■ Document text ■
□ □ □

A HELPING HAND

Louie Gaudet is a practical man, a tradesman. And a literacy worker. He doesn’t mind getting his hands dirty and he doesn’t hesitate to wade into the muddy waters where literacy merges with economics, addiction, family poverty and mental health.

by Suzanne Ahearne for The Vancouver Sun

September 22, 2008

I was awarded the 2009 Peter Gzowski Literacy Award of Merit (PGLAM) for this article as part of a Vancouver Sun Series "The Face of Literacy," along with colleagues Darah Hansen, Catherine Rolfsen, and Denise Ryan.
The PGLAM is given by ABC CANADA in honour of the late broadcaster and journalist Peter Gzowski – a passionate champion for literacy.  The PGLAM is awarded to a journalist whose work has enhanced public understanding, support for, and awareness of the literacy cause.

Louie Gaudet is a practical man, a tradesman. And a literacy worker. He doesn’t mind getting his hands dirty and he doesn’t hesitate to wade into the muddy waters where literacy merges with economics, addiction, family poverty and mental health.

   What he likes about being a house painter — the instant gratification and the look in people’s eyes when they see the transformation a lick of paint can make to their homes — he also likes about working for literacy.
   “The look on people’s faces as they push through things and understand, when the light comes on. ... Oh, that is huge for me,” Gaudet said. Though sometimes, he acknowledges, a transformation can take years.
   Gaudet works at a community-based adult literacy program in one of Canada’s fastest growing cities. Project Literacy Kelowna was founded to help the estimated 48 per cent of working-age Canadians the government has identified as having levels of literacy too low to succeed in the changing economy.

□ □ □

■ Exercise brief ■
According to the article about Louie Gaudet, what is the name of the community-based adult literacy program where he works?

■ Dataset content ■

□ □ □

0.8333, 0.1667, 0.1761], ["Si", 1.0, 0.5, 0.2168], ["Si", 0.1667, 0.8333, 0.2168], ["Si", 0.0, 0.0, 0.2168], ["Si", 0.1667, 0.3333, 0.2168], ["Si", 0.3333, 0.6667, 0.2168], ["Si", 0.3333, 0.1667, 0.2168], ["Si", 0.5, 0.5, 0.2168], ["Si", 0.6667, 0.8333, 0.2168], ["Si", 0.5, 1.0, 0.2168], ["Si", 0.6667, 0.3333, 0.2168], ["Si", 0.8333, 0.6667, 0.2168], ["Si", 0.8333, 0.1667, 0.2168], ["C", 0.1667, 0.6667, 0.2304], ["C", 0.3333, 0.0, 0.2304], ["C", 0.1667, 0.1667, 0.2304], ["C", 0.3333, 0.5, 0.2304], ["C", 0.5, 0.8333, 0.2304], ["C", 0.5, 0.3333, 0.2304], ["C", 0.6667, 0.6667, 0.2304], ["C", 0.8333, 0.0, 0.2304], ["C", 0.6667, 0.1667, 0.2304], ["C", 0.8333, 0.5, 0.2304], ["C", 0.0, 0.8333, 0.2304], ["C", 0.0, 0.3333, 0.2304], ["H", 0.1667, 0.6667, 0.2535], ["H", 0.3333, 0.0, 0.2535], ["H", 0.1667, 0.1667, 0.2535], ["H", 0.3333, 0.5, 0.2535], ["H", 0.5, 0.8333, 0.2535], ["H", 0.5, 0.3333, 0.2535], ["H", 0.6667, 0.6667, 0.2535], ["H", 0.8333, 0.0, 0.2535], ["H", 0.6667, 0.1667, 0.2535], ["H", 0.8333, 0.5, 0.2535], ["H", 0.0, 0.8333, 0.2535], ["H", 0.0, 0.3333, 0.2535], ["Hf", 0.7152, 0.1428, 0.775], ["Si", 0.7667, 0.8744, 0.7651], ["O", 0.0544, 0.2066, 0.9094], ["N", 0.2698, 0.965, 0.7761], ["O", 0.4817, 0.4817, 0.6251], ["N", 0.4118, 0.8066, 0.8439], ["O", 0.1922, 0.3355, 0.9635], ["N", 0.3205, 0.6808, 0.6294], ["O", 0.999, 0.0277, 0.967], ["O", 0.5516, 0.6457, 0.6733], ["N", 0.3215, 0.1531, 0.9602], ["Si", 0.1507, 0.6662, 0.9527], ["O", 0.7769, 0.681, 0.7172], ["Si", 0.5147, 0.4547, 0.8152], ["N", 0.9631, 0.3392, 0.6791], ["N", 0.3045, 0.6582, 0.9611], ["Si", 0.5665, 0.2206, 0.8382], ["O", 0.8318, 0.1439, 0.6259], ["O", 0.1026, 0.188, 0.6736], ["O", 0.6242, 0.3123, 0.9126], ["O", 0.9619, 0.2695, 0.8249], ["N", 0.3147, 0.1728, 0.8982], ["Hf", 0.6371, 0.5671, 0.7497], ["O", 0.1939, 0.4971, 0.7638], ["O", 0.1325, 0.9103, 0.8715], ["Si", 0.3952, 0.9332, 0.7598], ["O", 0.5147, 0.5178, 0.9651], ["Hf", 0.6541, 0.491, 0.9354], ["Si", 0.0678, 0.3297, 0.7564], ["N", 0.7063, 0.2233, 0.859], ["Si", 0.9136, 0.8519, 0.7143], ["Si", 0.1555, 0.6647, 0.6375], ["Si", 0.0398, 0.8771, 0.8415], ["O", 0.1592, 0.8101, 0.6246], ["O", 0.3406, 0.3537, 0.8086], ["Si", 0.5704, 0.0456, 0.7032], ["O", 0.594, 0.7414, 0.7573], ["O", 0.0845, 0.2167, 0.7765], ["Hf", 0.3687, 0.6704, 0.7505], ["Si", 0.9543, 0.7288, 0.9286], ["N", 0.3816, 0.7222, 0.699], ["N", 0.5169, 0.015, 0.9631], ["O", 0.0839, 0.0357, 0.8289], ["O", 0.8135, 0.6211, 0.9099], ["O", 0.691, 0.9403, 0.8505], ["O", 0.5315, 0.6085, 0.827], ["Hf", 0.1284, 0.2299, 0.817], ["O", 0.1053, 0.3025, 0.7241], ["O", 0.9941, 0.0032, 0.6243], ["O", 0.1762, 0.3293, 0.6237], ["O", 0.0729, 0.6736, 0.9232], ["Si", 0.4155, 0.5859, 0.6962], ["N", 0.7919, 0.4918, 0.6785], ["Hf", 0.7778, 0.2627, 0.9005], ["O", 0.5031, 0.9895, 0.6267], ["Si", 0.941, 0.4781, 0.6736], ["Si", 0.6671, 0.0149, 0.9493], ["O", 0.6553, 0.3063, 0.6248], ["N", 0.9719, 0.3727, 0.8783], ["O", 0.8641, 0.9447, 0.7358], ["Si", 0.6389, 0.3645, 0.6957], ["O", 0.6418, 0.2125, 0.6907], ["O", 0.2038, 0.329, 0.8613], ["O", 0.8124, 0.1545, 0.9645], ["Hf", 0.7571, 0.6685, 0.6656], ["O", 0.1674, 0.8142, 0.9674], ["O", 0.6149, 0.3929, 0.7281], ["N", 0.5347, 0.3607, 0.8449], ["O", 0.0278, 0.8975, 0.9232], ["N", 0.0933, 0.6452, 0.672], ["N", 0.7422, 0.982, 0.7878], ["N", 0.5533, 0.0391, 0.7398], ["O", 0.2356, 0.4822, 0.9059], ["O", 0.6558, 0.3466, 0.965], ["O", 0.8152, 0.7616, 0.7769], ["O", 0.6607, 0.8316, 0.6273], ["Hf", 0.8651, 0.6275, 0.8051], ["O", 0.8211, 0.667, 0.6262], ["Hf", 0.5738, 0.8102, 0.8188], ["O", 0.3744, 0.9659, 0.9027], ["O", 0.1062, 0.7898, 0.8234], ["Hf", 0.5479, 0.9672, 0.8706], ["Hf", 0.3242, 0.3263, 0.6482], ["O", 0.6664, 0.8686, 0.963], ["Si", 0.8901, 0.342, 0.8445], ["N", 0.6691, 0.0532, 0.9135], ["Hf", 0.3176, 0.8901, 0.8173], ["Hf", 0.3393, 0.5057, 0.9415], ["Si", 0.2986, 0.0271, 0.8794], ["Hf", 0.9087, 0.0562, 0.655], ["O", 0.0154, 0.5167, 0.9664], ["N", 0.0757, 0.8588, 0.7226], ["N", 0.8844, 0.8748, 0.6786], ["Si", 0.1076, 0.3451, 0.888], ["O", 0.4405, 0.5321, 0.7274], ["O", 0.5997, 0.1757, 0.8061], ["N", 0.4287, 0.8322, 0.7853], ["O", 0.0054, 0.6821, 0.7722], ["O", 0.0139, 0.5159, 0.6244], ["Si", 0.1287, 0.8247, 0.7558], ["Hf", 0.4599, 0.1248, 0.9344], ["Hf", 0.5076, 0.8161, 0.6548], ["O", 0.2774, 0.4427, 0.6811], ["O", 0.8998, 0.2949, 0.7589], ["Hf", 0.5027, 0.1593, 0.6485], ["O", 0.878, 0.4675, 0.8274], ["N", 0.413, 0.0625, 0.8498], ["Si", 0.1011, 0.3237, 0.6904], ["N", 0.258, 0.7819, 0.7407], ["O", 0.8714, 0.7578, 0.8381], ["N", 0.3397, 0.1628, 0.6279], ["O", 0.8503, 0.6693, 0.9615], ["O", 0.4111, 0.985, 0.6841], ["Hf", 0.3996, 0.3614, 0.8764], ["O", 0.4938, 0.3232, 0.6754], ["Hf", 0.2251, 0.8072, 0.699], ["O", 0.651, 0.9815, 0.6827], ["O", 0.4904, 0.4878, 0.9116], ["N", 0.644, 0.4904, 0.7902], ["Hf", 0.1307, 0.1043, 0.9341]]}, "definitions": "The barrier for holes is the channel's valence edge less the insulator's, and that for electrons is the insulator's conduction edge less the channel's. By our own rule, the glass's valence edge passes over one filled level for every 20 anions, which in oxides usually puts it 0.2 to 0.7 eV under the highest, and with nitrogen can put it further. Its conduction edge passes over up to as many empty levels that are spread over fewer than ten atoms.", "run_times": ["r²SCAN and HSE06 on the channel's crystal (8 atoms): 8 s on 16 vCPUs (Intel Xeon).", "melt, quench and vibrations of the glass with PET-MAD, 6 runs (115 atoms): 854 to 1,051 s each on 4 vCPUs (Intel Xeon).", "r²SCAN relaxation of the glass in the DFT code, 6 runs (115 atoms): 236 to 653 s each on 16 vCPUs (AMD EPYC, Intel Xeon).", "levels of the glass in the DFT code, once with HSE06 and twice with dielectric-dependent PBE0, 6 runs (115 atoms): 371 to 862 s each on 16 vCPUs (AMD EPYC, Intel Xeon).", "melt and quench of the insulator on the channel with PET-MAD, 10 runs (288 atoms): 654 to 2,501 s each on 16 vCPUs (AMD EPYC, Intel Xeon).", "r²SCAN relaxation of the stack in the DFT code, 10 runs (384 atoms): 278 to 781 s each on 16 vCPUs (AMD EPYC, Intel Xeon)."]}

□ □ □

■ Exercise solution ■
Project Literacy Kelowna